§ Your assignment
Please copy each line of the data that includes the string "MACE".

§ Records shown
Computed properties of TaMoCu3Ni3 (P3m1)

This crystal was derived from Mo2Ru3Ni3 (P-6m2; itself made from WCo3 by substitution) by replacing Ru by Cu, then making a 2 + 2 superlattice of Mo and Ta (0001) planes.

Structure relaxed by r2SCAN in the program VASP. Relaxed separately: PBEsol (VASP) and the machine-learned potential MACE-MPA-0.

Computing times, on virtual CPUs of a shared Intel Xeon server
Method | k-points | One run
r2SCAN (VASP) | 7×7×4 | not given
r2SCAN (GPAW) | 7×7×4 | 45 min on 8 CPUs
PBEsol (VASP) | 7×7×4 | not given
MS-B86bl (VASP) | 7×7×4 | not given
MACE-MPA-0 | n/a | under 1 s on 1 CPU
One run is the wall time to compute the 16-atom cell from scratch, at fixed geometry with those k-points, plus any analysis of its bands, orbitals and charges, which differs between methods.

The properties listed below are for a state with no moment on Ni. The density of states is a broadened average over interpolated bands, and can be 20% or more from the value at the Fermi level itself.

data_TaMoCu3Ni3
_symmetry_space_group_name_H-M 'P3m1'
_symmetry_Int_Tables_number 156
_cell_length_a 5.209
_cell_length_b 5.209
_cell_length_c 8.432
_cell_angle_alpha 90
_cell_angle_beta 90
_cell_angle_gamma 120
loop_
_atom_site_label
_atom_site_fract_x
_atom_site_fract_y
_atom_site_fract_z
Ni1 0.0017 0.5008 0.2509
Ni2 0.5035 0.0071 0.7495
Ta1 0.6667 0.3333 0.0014
Mo1 0.6667 0.3333 0.499
Ta2 0 0 0.2506
Mo2 0 0 0.7494
Cu1 0.1729 0.3457 0.9973
Cu2 0.1725 0.345 0.5022

Formation energy (eV/atom): r2SCAN gives 0.104, PBEsol gives 0.063, MACE-MPA-0 gives 0.036
Volume per atom (Å³): r2SCAN gives 12.38, PBEsol gives 12.23, MACE-MPA-0 gives 12.70
Bulk modulus (GPa): MACE-MPA-0 gives 177
Density of states within 0.4 eV of E_F (states/eV per atom): r2SCAN gives 0.94, PBEsol gives 0.98

It has no band gap in r2SCAN, and the states at the Fermi level are mainly Ni d and Mo d.

At 0 K, MACE-MPA-0 finds no imaginary vibration in a supercell of 64 atoms. In r2SCAN it is unstable against its elements.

§ Exercise output
Structure relaxed by r2SCAN in the program VASP. Relaxed separately: PBEsol (VASP) and the machine-learned potential MACE-MPA-0.
MACE-MPA-0 | n/a | under 1 s on 1 CPU
Formation energy (eV/atom): r2SCAN gives 0.104, PBEsol gives 0.063, MACE-MPA-0 gives 0.036
Volume per atom (Å³): r2SCAN gives 12.38, PBEsol gives 12.23, MACE-MPA-0 gives 12.70
Bulk modulus (GPa): MACE-MPA-0 gives 177
At 0 K, MACE-MPA-0 finds no imaginary vibration in a supercell of 64 atoms. In r2SCAN it is unstable against its elements.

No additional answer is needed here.